2012-04-06 Thread Andrew Rodland
Azelio Boriani azelio.boriani@... writes:

 
 On a side note, speaking of deterministic systems, why has no one built a
 GPSDO with an FPGA yet? Or an NTP server? :)
 
 Yes, I have: I have a GPSDO entirely on a 50Kgates FPGA (Spartan3 XC3S50)
 without microprocessor. GPS is the iLotus M12M and OCXO is a Morion MV201,
 the DAC is... well, not exactly the best choice but it is an AD5660 16bit
 only, anyway it works.

I'd be interested in hearing more about this. For about the past year I've been 
building an NTP server on an Arduino (ATMega2560 microcontroller, WizNet W5100 
ethernet/TCP/IP offload engine, boring off-the-shelf 16MHz quartz crystal). 
Nowadays it's nearing completion (meaning I've hit the limits of the accuracy I 
can get with this setup) and I've been thinking about what I can do next to 
make 
it better.

One option is keeping the AVR platform, but building a custom board instead of 
using the Arduino, and disciplining an OCXO in proper GPSDO fashion instead of 
the digital frequency synthesis that I'm doing now.

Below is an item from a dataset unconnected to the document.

atom has moved 1.6 Å away from it.", "The defect's own relaxation in HSE06 gained 0.01 eV at +3, 0.01 eV at +2, 0.01 eV at +1, 0.01 eV at 0, 0.01 eV at −1, 0.01 eV at −2, 0.02 eV at −3, 0.01 eV at −4 and 0.01 eV at −5.", "The following capture's numbers are only for information, and aren't settled, since one of its two states isn't counted as stable. At a charge of −1 the defect can capture a hole from the valence-band top, which frees 3.31 eV. The atoms then rearrange, by 17.2 amu^½ Å in mass-weighted distance, and give 0.79 eV to phonons, so the emission peaks at 2.51 eV. Of that relaxation, 0.24 eV is the correction for the cell's size, mostly for the ions' polarisation beyond it. The motion and its forces are only those within the cell. An atom moves by 1.5 Å or more, even to the nearest copy of the final structure. By the forces that set off that motion, the phonons' mean energy is 124 meV, and so the Huang–Rhys factor is 6.4. That makes the band 0.74 eV wide at half its height in the cold, and 0.75 eV at 300 K. The two states' parabolas cross 2.0 eV up, which is the classical barrier to capture without light. Any error in HSE06's gap passes into these energies. This capture is at the level (0/−1), 3.31 eV above the valence-band top and 2.82 eV below the conduction-band bottom. That isn't among the levels above, since the state at a charge of 0 misses being stable by 0.31 eV where it comes nearest. In that state, with one unpaired electron and 39% of the atoms' spin on one Si, it has 4 N at 1.51 to 1.76 Å, and one Si atom has moved 2.2 Å away from it.", "HSE06 often makes so wide a gap too narrow, by a few tenths of an eV or, in the widest, by over 2 eV, so levels may lie further from one edge or both than is given, and one just inside the true gap may be missed."], "on DD-RSH-CAM": ["Our DFT code then relaxed the perfect cell and ten of the defect's structures in DD-RSH-CAM, on the same lattice. The perfect cell's atoms moved by up to 0.02 Å, which gained 0.04 eV, and the defect's structures were given the same moves beforehand. The valence-band top is the perfect cell's highest level, moved by DD-RSH-CAM's step from its k-point to the true top. The gap of 7.25 eV is DD-RSH-CAM's by our DFT code on r²SCAN's structure, plus the 0.01 eV by which relaxing widened it at the cell's k-point. DD-RSH-CAM's share of exact exchange falls from 100% at short range to 25% at long range, which is the inverse of the crystal's electronic permittivity, and is half way between at 0.3 Å.", "At each structure's end our DFT code searched for a lower electronic state, with the net spin free. The atoms were held in that search, so it can miss a state that is lower only once they have moved. For the states that count it found none more than 0.03 eV lower.", "At a charge of −3 the defect was also relaxed from the structure and spin that it has in HSE06, which gave no clearly lower state that it holds tightly.", "With r²SCAN, VASP also relaxed the states that are stable or nearly so in a larger supercell, of 168 atoms whose images lie 13.4 Å apart, and corrected them likewise. That changed their energies by 0.00 eV at +3, +0.02 eV at +2, +0.03 eV at +1, 0.00 eV at 0, +0.21 eV at −1, +0.08 eV at −2, +0.23 eV at −3 and +0.52 eV at −5. DD-RSH-CAM wasn't run in that cell, and its energies at those charges are given the same changes. A still larger cell might move a level by up to as much again, either way. Any other charge takes the change of the nearest one that was repeated.", "As the Fermi level rises through the gap, the defect's charge goes from +3 to +2, then +1, then −1, then −3, then −5. (+3/+2) lies 2.31 eV above the valence-band top and 4.94 eV below the conduction-band bottom. (+2/+1) lies 2.90 eV above the valence-band top and 4.35 eV below the conduction-band bottom. (+1/−1) lies 4.18 eV above the valence-band top and 3.07 eV below the conduction-band bottom. It takes more than one electron at once (negative U), and there the charge 0 lies 0.44 eV higher. (−1/−3) lies 4.83 eV above the valence-band top and 2.42 eV below the conduction-band bottom. It takes more than one electron at once (negative U), and there the charge −2 lies 0.33 eV higher. (−3/−5) lies 7.08 eV above the valence-band top and 0.17 eV below the conduction-band bottom. It takes more than one electron at once (negative U), and there the charge −4 lies 1.61 eV higher.", "Counting from the valence-band top, the study from r²SCAN's energies, in HSE06's gap of 6.1 eV, has (+3/+2) at 1.55 eV; (+2/+1) at 2.26 eV; (+1/−1) at 3.74 eV; (−1/−2) at 4.04 eV; (−2/−3) at 4.16 eV. That puts (+3/+2) 4.58 eV, (+2/+1) 3.87 eV, (+1/−1) 2.39 eV, (−1/−2) 2.09 eV and (−2/−3) 1.97 eV below HSE06's conduction-band bottom.", "At a charge of +3, it has 3 N at 1.51 to 1.54 Å. At a charge of +2, with one unpaired electron and 53% of the atoms' spin on one B, it has 3 N at 1.61 to 1.65 Å. At a charge of +1, it has 4 N at 1.46 to 1.76 Å, and one Si atom has moved 2.1 Å away from it. At a charge of −1, it has 2 N at 1.47 to 1.64 Å, and one N atom has moved 0.7 Å off its site. At a charge of −3, it has 1 N at 1.57 Å and 3 Si at 1.90 Å, and one N atom has moved 1.9 Å away from it.", "The defect's own relaxation in DD-RSH-CAM gained 0.03 eV at +3, 0.01 eV at +2, 0.07 eV at +1, 0.03 eV at 0, 0.03 eV at −1, 0.03 eV at −2, 0.21 eV at −3, 0.03 eV at −4 and 0.03 eV at −5.", "The following capture's numbers are only for information, and aren't settled, since one of its two states isn't counted as stable. At a charge of −1 the defect can capture a hole from the valence-band top, which frees 3.74 eV. The atoms then rearrange, by 17.1 amu^½ Å in mass-weighted distance, and give 0.47 eV to phonons, so the emission peaks at 3.27 eV. Of that relaxation, 0.24 eV is the correction for the cell's size, mostly for the ions' polarisation beyond it. The motion and its forces are only those within the cell. An atom moves by 1.5 Å or more, even to the nearest copy of the final structure. By the forces that set off that motion, the phonons' mean energy is 198 meV, and so the Huang–Rhys factor is 2.4. That makes the band 0.72 eV wide at half its height in the cold, and 0.72 eV at 300 K. The two states' parabolas cross 5.7 eV up, which is the classical barrier to capture without light. Any error in DD-RSH-CAM's gap passes into these energies. This capture is at the level (0/−1), 3.74 eV above the valence-band top and 3.51 eV below the conduction-band bottom. That isn't among the levels above, since the state at a charge of 0 misses being stable by 0.44 eV where it comes nearest. In that state, with one unpaired electron and 39% of the atoms' spin on one Si, it has 4 N at 1.50 to 1.78 Å, and one Si atom has moved 2.2 Å away from it.", "That near the conduction-band bottom, and at so high a charge, (−3/−5) may not lie in the gap at all, given the error of the correction for the cell's size. At a charge of −5 the correction for the cell's size is 5.1 eV. It takes the charge as a point, and hasn't been tested here at so high a charge, so what rests on that state is less sure than usual. The search stops at a charge of −5, though the defect may have room for more electrons. So a level may be missing where the Fermi level is high.", "In the study in r²SCAN, the last electron at a charge of −5 is bound hardly more deeply, if at all, than one that traps itself in the perfect crystal, which gains 0.35 eV with its self-interaction avoided. So it may belong or pass to the host, and that charge may not be stable."]}, "run_times": ["HSE06 single point, with a search for lower states, in our DFT code, 2 runs (84 to 85 atoms): 182 to 690 s each on 8 vCPUs (AMD EPYC, Intel Xeon).", "HSE06 relaxation, with a search for lower states, in our DFT code (84 atoms): 9 s on one H200.", "HSE06 band edges of the host in our DFT code (28 atoms): 16 s on 16 vCPUs (AMD EPYC).", "HSE06 relaxation, with a search for lower states, in our DFT code, 11 runs (85 atoms): 267 to 693 s each on 8 vCPUs (AMD EPYC, Intel Xeon).", "DD-RSH-CAM single point, with a search for lower states, in our DFT code, 2 runs (84 to 85 atoms): 237 to 490 s each on 8 vCPUs (AMD EPYC, Intel Xeon).", "DD-RSH-CAM relaxation, with a search for lower states, in our DFT code (84 atoms): 12 s on one H200.", "DD-RSH-CAM band edges of the host in our DFT code (28 atoms): 34 s on 16 vCPUs (AMD EPYC).", "DD-RSH-CAM relaxation, with a search for lower states, in our DFT code, 11 runs (85 atoms): 357 to 3,414 s each on 8 vCPUs (Intel Xeon).", "HSE06 single point of a reference in our DFT code (12 atoms): 19 s on 8 vCPUs (AMD EPYC).", "r²SCAN single point, with a search for lower states, in our DFT code, 7 runs (84 to 85 atoms): 33 to 104 s each on 8 vCPUs (AMD EPYC, Intel Xeon).", "r²SCAN single point of a reference in our DFT code (12 atoms): 3 s on 8 vCPUs (AMD EPYC).", "G₀W₀ of the host in our DFT code (28 atoms): 11 s on 16 vCPUs (AMD EPYC).", "G₀W₀ of a doped supercell in our DFT code, 4 runs (85 atoms): 72 to 287 s each on 16 vCPUs (AMD EPYC, Intel Xeon)."]}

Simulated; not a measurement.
{"material": "amorphous SiO₂/largely crystalline HfO₂ with an oxide layer of 50% Dy and 50% Nb", "family": "dipole layers between amorphous silica and largely crystalline hafnia", "design": {"dopant": "Dy", "codopant": "Nb", "share": 50}, "added_cations_1e14_per_cm2": {"Dy": 3.63, "Nb": 3.63}, "method": "Learned potentials made this structure. NEP89 quenched the two films, and PET-MAD relaxed them, and then, with every mass set to 25 u, melted the middle of the stack at 5000 K, held it at 3200 K for 4.5 ps, cooled it to 1400 K in 9 ps and then to 100 K, and relaxed it. r²SCAN in our DFT code at 500 eV (PAW, Γ point, dipole correction) then relaxed it for up to 12 steps, towards 0.12 eV/Å. Atoms tagged 0 stayed where the potentials put them, and those tagged 2 moved as one body. The undoped stacks' and crystalline oxides' values were calculated beforehand in our DFT code, with the same PAW files. A threshold shift is the vacuum step of a blank, which is the same stack with a layer of HfO₂, less this stack's. The learned potential is poor for open 4f shells, so it melted Y in place of Dy, and only the DFT relaxation tells the two apart. There Dy is trivalent, with its 4f electrons held in the core, so their levels are left out of the gap.", "check_against_measurements": "This method missed its check: for six elements, differences between mean shifts were 0.32 V off, where 0.25 was allowed and predicting no change gives 0.44. That supports a large change's direction, and not its size. The other quantities are unchecked. Measured with Dy alone, in other stacks: about −0.25 V from a 1 nm cap, of which an unknown share reached the interface (Van Elshocht et al., Journal of Vacuum Science and Technology B 27, 209, 2009). No measured shift was compared for Nb.", "limits": "There is no silicon channel, gate metal or fixed charge, and the layer was put at the interface by hand. The potentials have no explicit long-range electrostatics. PET-MAD's energies favour large dipoles more than r²SCAN's do, so it probably exaggerates differences between layers. The slab's free faces can set its gap. The melt's height is fixed by an assumed volume for each oxide, which the added thickness mostly repeats.", "note": "This is one small glass. Its step scatters from glass to glass by 0.6 to 1.2 V, depending on the layer, so only the mean of many is a prediction. A state's shares are as our DFT code divides it among the atoms, and another division would give other shares.", "caution": "Some of these results are doubtful; see the notes after them.", "zero_of_the_shifts": "The blank only adds HfO₂ to HfO₂, which should shift nothing, yet its vacuum step lies 0.26 ± 0.05 V from that of the stack with no layer, for an unknown cause. So the zero of these shifts is unsure by about that much, and those from the blank were mostly more negative than the measured ones.", "threshold_shift_of_all_cells_V": {"mean": -0.308, "standard_error": 0.074, "cells": 126, "mean_from_the_stack_with_no_layer": -0.041}, "r2SCAN": {"vacuum_step_hafnia_less_silica_eV": -1.805, "slab_gap_eV": 3.388, "highest_filled_state_shares": {"O": 0.96, "Si": 0.01, "Hf": 0.01, "Dy": 0.01, "Nb": 0.01}, "lowest_empty_state_shares": {"O": 0.31, "Si": 0.02, "Hf": 0.04, "Dy": 0.0, "Nb": 0.62}, "threshold_shift_V": 0.778, "largest_force_left_eV_per_angstrom": 0.502, "dopants": {"Dy": {"effective_coordination_number": 5.26, "oxygen_bond_angstrom": 2.242, "share_of_its_oxygens_on_Si": 0.45, "share_of_its_oxygens_on_Hf": 0.45}, "Nb": {"effective_coordination_number": 4.78, "oxygen_bond_angstrom": 1.922, "share_of_its_oxygens_on_Si": 0.25, "share_of_its_oxygens_on_Hf": 0.5}}, "Si_O_Si_bridges": 42, "oxygens_on_one_Si": 12, "O_O_bonds": 0}, "structure_from_the_learned_potentials": {"cell_angstrom": [10.5, 10.5, 30.0], "elements": "O Si O Si O O O O O O Si O Si O O O O Si O Si O O O Si O O Si O O O O Si Si Si O O Si O Si O O O O O O O Si Si Si O Si O Si Si O Si O O O O Si O Si Si O O O O O O Si O O Hf O O O O O O O Hf O O Hf O O Hf Hf Hf Hf O O O O O Hf O O O O O Hf O Hf Hf Hf O Hf O Hf Hf O O O Hf O Hf Hf O O O O Hf O O O O O O Hf O O Hf O O Hf O O Hf Hf O O O O O O Dy Nb Dy O O Nb O O O O O O Dy Nb Dy O O Nb O O O", "tags": "100011000101101101011011100110011111000111001110001001111000010000000100112112122211122211122211212112212121122112112112212212222112221121122211111111111111111111111111", "positions_angstrom": [[8.302, 4.438, 17.248], [8.499, 0.38, 6.678], [6.005, 5.307, 8.27], [9.253, 5.872, 7.213], [5.89, 0.021, 12.083], [7.075, 3.617, 10.008], [2.183, 1.842, 8.459], [8.112, 10.235, 8.121], [0.698, 2.908, 6.539], [6.352, 8.967, 9.667], [9.8, 2.844, 7.386], [10.292, 6.022, 10.582], [0.999, 2.381, 9.449], [5.594, 0.103, 7.652], [7.81, 8.546, 17.362], [7.163, 2.186, 12.331], [1.512, 9.627, 8.128], [6.31, 7.673, 10.68], [10.091, 1.973, 8.722], [9.126, 7.021, 10.086], [4.51, 4.201, 10.157], [7.318, 10.379, 5.666], [6.882, 0.997, 9.969], [4.048, 5.575, 10.919], [0.91, 2.95, 16.431], [7.854, 5.862, 6.381], [1.434, 7.113, 6.364], [0.13, 2.177, 13.486], [2.636, 8.573, 10.133], [1.994, 0.681, 6.098], [9.397, 4.352, 7.752], [9.754, 9.336, 12.079], [0.191, 2.928, 12.086], [8.268, 5.204, 15.799], [1.082, 4.309, 12.078], [4.954, 6.818, 10.409], [5.011, 2.874, 6.463], [5.503, 6.865, 6.163], [4.252, 7.87, 6.171], [7.592, 6.702, 10.486], [0.822, 9.777, 11.788], [0.913, 1.936, 10.991], [9.069, 6.907, 8.477], [4.816, 9.271, 5.455], [9.434, 8.452, 10.734], [2.522, 5.854, 10.468], [7.623, 3.623, 11.533], [2.5, 8.381, 8.519], [2.096, 2.129, 6.854], [8.59, 2.023, 6.656], [2.151, 8.855, 11.684], [5.71, 4.23, 5.882], [5.738, 3.947, 9.147], [1.111, 5.107, 10.639], [6.927, 4.792, 12.326], [7.206, 0.722, 11.531], [1.095, 4.004, 9.451], [1.685, 7.072, 7.983], [0.053, 6.23, 6.245], [9.991, 10.393, 6.372], [1.025, 9.971, 6.597], [4.078, 5.433, 12.534], [6.66, 10.376, 8.834], [6.28, 5.552, 6.669], [3.852, 8.416, 7.638], [5.303, 1.534, 5.581], [3.381, 3.003, 6.429], [5.571, 2.79, 8.008], [1.128, 8.597, 5.769], [0.561, 10.338, 15.737], [5.718, 0.02, 6.029], [2.946, 6.941, 5.678], [6.937, 6.26, 15.729], [2.783, 7.199, 17.51], [6.325, 9.269, 22.725], [5.914, 8.385, 19.38], [9.924, 5.309, 19.206], [6.322, 4.023, 22.726], [7.986, 5.397, 20.871], [8.075, 3.696, 24.537], [8.075, 8.948, 24.538], [4.573, 5.137, 23.02], [4.58, 7.471, 14.246], [0.71, 7.988, 20.535], [9.778, 1.465, 20.356], [9.824, 9.271, 22.722], [1.081, 1.254, 24.485], [8.073, 10.386, 23.012], [2.771, 1.58, 20.469], [1.192, 9.367, 19.236], [6.385, 6.746, 20.473], [9.827, 1.296, 22.531], [4.575, 1.254, 24.484], [2.821, 4.024, 22.727], [2.721, 0.402, 18.822], [9.501, 2.736, 18.74], [4.575, 10.384, 23.013], [6.349, 3.384, 18.929], [1.072, 3.694, 24.545], [3.429, 3.266, 17.62], [6.285, 8.038, 12.278], [6.324, 6.547, 22.535], [2.823, 7.8, 24.116], [8.88, 1.514, 15.576], [2.823, 2.548, 24.112], [2.84, 6.554, 13.92], [9.824, 2.55, 24.113], [4.798, 5.511, 20.655], [6.164, 7.348, 17.233], [1.07, 8.948, 24.539], [1.074, 5.135, 23.019], [9.73, 6.793, 20.482], [2.854, 4.744, 14.861], [2.826, 1.301, 22.525], [6.299, 0.465, 18.774], [4.53, 4.584, 18.81], [4.57, 3.694, 24.541], [4.461, 9.759, 18.848], [7.866, 9.601, 19.044], [9.827, 4.02, 22.726], [8.067, 1.258, 24.482], [1.048, 0.232, 20.91], [1.08, 6.507, 24.489], [1.073, 10.387, 23.012], [3.038, 8.372, 19.209], [2.828, 6.55, 22.532], [2.822, 9.275, 22.73], [9.824, 6.546, 22.535], [8.076, 6.506, 24.49], [6.654, 5.909, 18.681], [6.212, 1.771, 20.369], [6.322, 1.297, 22.526], [4.575, 8.944, 24.538], [6.325, 7.798, 24.117], [9.779, 10.392, 18.977], [8.05, 2.731, 20.658], [9.824, 7.803, 24.114], [4.347, 2.793, 20.26], [4.577, 0.203, 20.811], [6.322, 2.549, 24.11], [8.076, 5.136, 23.017], [4.574, 6.504, 24.494], [5.132, 3.167, 15.069], [9.56, 6.111, 15.619], [4.541, 8.621, 17.13], [7.725, 4.07, 14.764], [9.65, 8.694, 13.538], [6.985, 1.936, 14.692], [5.147, 9.243, 13.321], [0.988, 3.935, 18.324], [4.534, 6.001, 17.293], [8.216, 7.989, 20.263], [8.189, 4.098, 19.102], [1.149, 2.722, 20.192], [2.471, 5.541, 18.624], [8.644, 0.076, 11.904], [8.011, 0.228, 20.859], [9.233, 3.417, 11.532], [2.552, 1.7, 14.917], [10.349, 8.166, 15.566], [3.3, 3.124, 15.667], [5.824, 5.235, 14.021], [3.411, 9.5, 12.546], [1.996, 7.284, 15.584], [0.225, 1.562, 15.318], [0.866, 8.144, 17.71], [5.809, 10.304, 14.654], [1.849, 7.47, 12.497]]}, "structure_after_r2SCAN": {"cell_angstrom": [10.5, 10.5, 30.0], "elements": "O Si O Si O O O O O O Si O Si O O O O Si O Si O O O Si O O Si O O O O Si Si Si O O Si O Si O O O O O O O Si Si Si O Si O Si Si O Si O O O O Si O Si Si O O O O O O Si O O Hf O O O O O O O Hf O O Hf O O Hf Hf Hf Hf O O O O O Hf O O O O O Hf O Hf Hf Hf O Hf O Hf Hf O O O Hf O Hf Hf O O O O Hf O O O O O O Hf O O Hf O O Hf O O Hf Hf O O O O O O Dy Nb Dy O O Nb O O O O O O Dy Nb Dy O O Nb O O O", "tags": "100011000101101101011011100110011111000111001110001001111000010000000100112112122211122211122211212112212121122112112112212212222112221121122211111111111111111111111111", "positions_angstrom": [[8.098, 4.873, 17.178], [8.499, 0.38, 6.678], [6.005, 5.307, 8.27], [9.253, 5.872, 7.213], [6.401, 0.113, 12.628], [7.109, 3.646, 9.956], [2.183, 1.842, 8.459], [8.112, 10.235, 8.121], [0.698, 2.908, 6.539], [6.374, 8.961, 9.653], [9.8, 2.844, 7.386], [10.346, 6.097, 10.582], [1.001, 2.391, 9.447], [5.594, 0.103, 7.652], [6.832, 8.758, 17.087], [7.239, 2.302, 12.228], [1.512, 9.627, 8.128], [6.324, 7.68, 10.658], [10.091, 1.973, 8.722], [9.195, 7.096, 10.063], [4.518, 4.196, 10.176], [7.318, 10.379, 5.666], [6.68, 0.949, 10.043], [4.048, 5.617, 10.839], [0.211, 2.766, 16.345], [7.854, 5.862, 6.381], [1.434, 7.113, 6.364], [-0.031, 2.236, 13.458], [2.736, 8.588, 10.105], [1.994, 0.681, 6.098], [9.397, 4.352, 7.752], [9.87, 9.535, 11.83], [0.177, 2.979, 12.081], [7.945, 5.229, 15.61], [1.115, 4.347, 12.057], [5.01, 6.799, 10.312], [5.011, 2.874, 6.463], [5.503, 6.865, 6.163], [4.252, 7.87, 6.171], [7.687, 6.82, 10.576], [0.964, 9.902, 11.673], [0.925, 1.988, 11.0], [9.069, 6.907, 8.477], [4.816, 9.271, 5.455], [9.595, 8.563, 10.554], [2.527, 5.884, 10.39], [7.686, 3.722, 11.463], [2.5, 8.381, 8.519], [2.096, 2.129, 6.854], [8.59, 2.023, 6.656], [2.241, 8.932, 11.615], [5.71, 4.23, 5.882], [5.738, 3.947, 9.147], [1.122, 5.127, 10.604], [6.98, 4.882, 12.263], [7.34, 0.819, 11.514], [1.093, 4.018, 9.426], [1.685, 7.072, 7.983], [0.053, 6.23, 6.245], [9.991, 10.393, 6.372], [1.025, 9.971, 6.597], [4.043, 5.558, 12.456], [6.66, 10.376, 8.834], [6.28, 5.552, 6.669], [3.852, 8.416, 7.638], [5.303, 1.534, 5.581], [3.381, 3.003, 6.429], [5.571, 2.79, 8.008], [1.128, 8.597, 5.769], [0.228, 10.195, 16.129], [5.718, 0.02, 6.029], [2.946, 6.941, 5.678], [6.581, 6.204, 15.438], [2.088, 7.288, 17.342], [5.364, 9.607, 22.34], [4.968, 8.78, 19.269], [9.183, 5.42, 19.398], [5.361, 4.36, 22.342], [7.02, 5.706, 20.561], [7.114, 4.034, 24.153], [7.114, 9.286, 24.153], [3.612, 5.474, 22.635], [4.463, 7.534, 14.416], [-0.263, 8.452, 20.017], [8.871, 1.7, 19.971], [8.862, 9.608, 22.337], [0.12, 1.592, 24.1], [7.112, 10.723, 22.627], [1.802, 1.769, 20.057], [0.241, 9.661, 18.534], [5.467, 7.044, 20.061], [8.866, 1.634, 22.146], [3.614, 1.592, 24.1], [1.86, 4.361, 22.342], [1.822, 0.634, 18.392], [8.461, 2.933, 18.443], [3.614, 10.722, 22.628], [5.516, 3.71, 18.602], [0.111, 4.032, 24.16], [3.139, 3.165, 17.145], [6.152, 8.081, 12.238], [5.363, 6.884, 22.15], [1.862, 8.138, 23.732], [8.596, 1.101, 15.205], [1.862, 2.885, 23.727], [2.754, 6.546, 13.885], [8.863, 2.888, 23.728], [3.91, 5.781, 20.24], [5.427, 7.42, 16.636], [0.108, 9.285, 24.154], [0.113, 5.473, 22.635], [8.854, 7.188, 20.146], [2.654, 4.67, 14.632], [1.865, 1.638, 22.14], [5.363, 0.764, 18.389], [3.534, 4.642, 18.562], [3.609, 4.032, 24.156], [3.574, 9.993, 18.454], [6.876, 9.838, 18.732], [8.866, 4.357, 22.341], [7.106, 1.595, 24.097], [0.131, 0.5, 20.475], [0.119, 6.845, 24.104], [0.112, 10.724, 22.627], [2.118, 8.643, 18.85], [1.867, 6.888, 22.148], [1.861, 9.612, 22.345], [8.862, 6.884, 22.15], [7.115, 6.844, 24.106], [6.156, 6.302, 18.302], [5.315, 2.033, 20.009], [5.361, 1.635, 22.141], [3.614, 9.282, 24.153], [5.364, 8.136, 23.732], [8.812, 10.611, 18.583], [7.128, 3.094, 20.409], [8.863, 8.14, 23.729], [3.415, 3.04, 19.926], [3.631, 0.508, 20.432], [5.361, 2.887, 23.725], [7.115, 5.474, 22.633], [3.613, 6.841, 24.11], [4.844, 2.903, 14.609], [9.243, 6.052, 15.182], [3.74, 8.699, 16.877], [7.435, 3.89, 14.818], [9.601, 8.973, 13.298], [6.719, 1.613, 14.434], [5.099, 9.206, 13.386], [-0.22, 4.231, 17.906], [3.869, 6.113, 17.134], [7.271, 8.316, 20.005], [7.263, 4.453, 18.96], [0.241, 2.952, 19.676], [1.66, 5.46, 18.218], [8.864, 0.312, 11.518], [7.036, 0.588, 20.467], [9.289, 3.559, 11.43], [2.125, 1.497, 14.881], [10.019, 8.104, 15.252], [3.08, 2.972, 15.32], [5.669, 4.927, 13.867], [3.524, 9.618, 12.436], [1.598, 7.284, 15.337], [-0.061, 1.345, 15.253], [0.072, 7.926, 17.419], [5.424, 10.205, 14.855], [1.916, 7.582, 12.451]]}, "notes_on_the_results": {"known_limit": "Where our DFT code holds a lanthanide's 4f shell in the core, it uses pslibrary's PAW files with an added f projector. That projector was set by agreement with VASP, so a repeat in VASP isn't wholly independent. "}, "run_times": ["melt and quench of 2 cells with the learned potential PET-MAD, 64 runs (168 atoms): 1,987 to 5,715 s each on 4 vCPUs (AMD EPYC, Intel Xeon).", "r²SCAN relaxation in our DFT code, 127 runs (168 atoms): 121 to 622 s each on 16 vCPUs (AMD EPYC, Intel Xeon).", "HSE06 single point in our DFT code, 4 runs (168 atoms): 424 to 1,151 s each on 16 vCPUs (AMD EPYC, Intel Xeon)."]}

This would be interesting 
for the pure timekeeping aspect, although it wouldn't improve the accuracy of 
the NTP server very much.

Another option would be building something on an FPGA. This would be a 
considerable stretch for me, since I've never done FPGA work, but if I build 
from the ground up, I can have *very* tight control over things that are chosen 
for me with a microcontroller. I can timestamp Ethernet frames while they're 
still coming in from the wire, and timestamp outgoing NTP packets at the last 
possible moment; I can make delays pretty much as deterministic as I want; I 
can 
control counter widths and divisors, and interrupt priorities, etc. It's really 
fascinating and I think at some time I'd like to try it.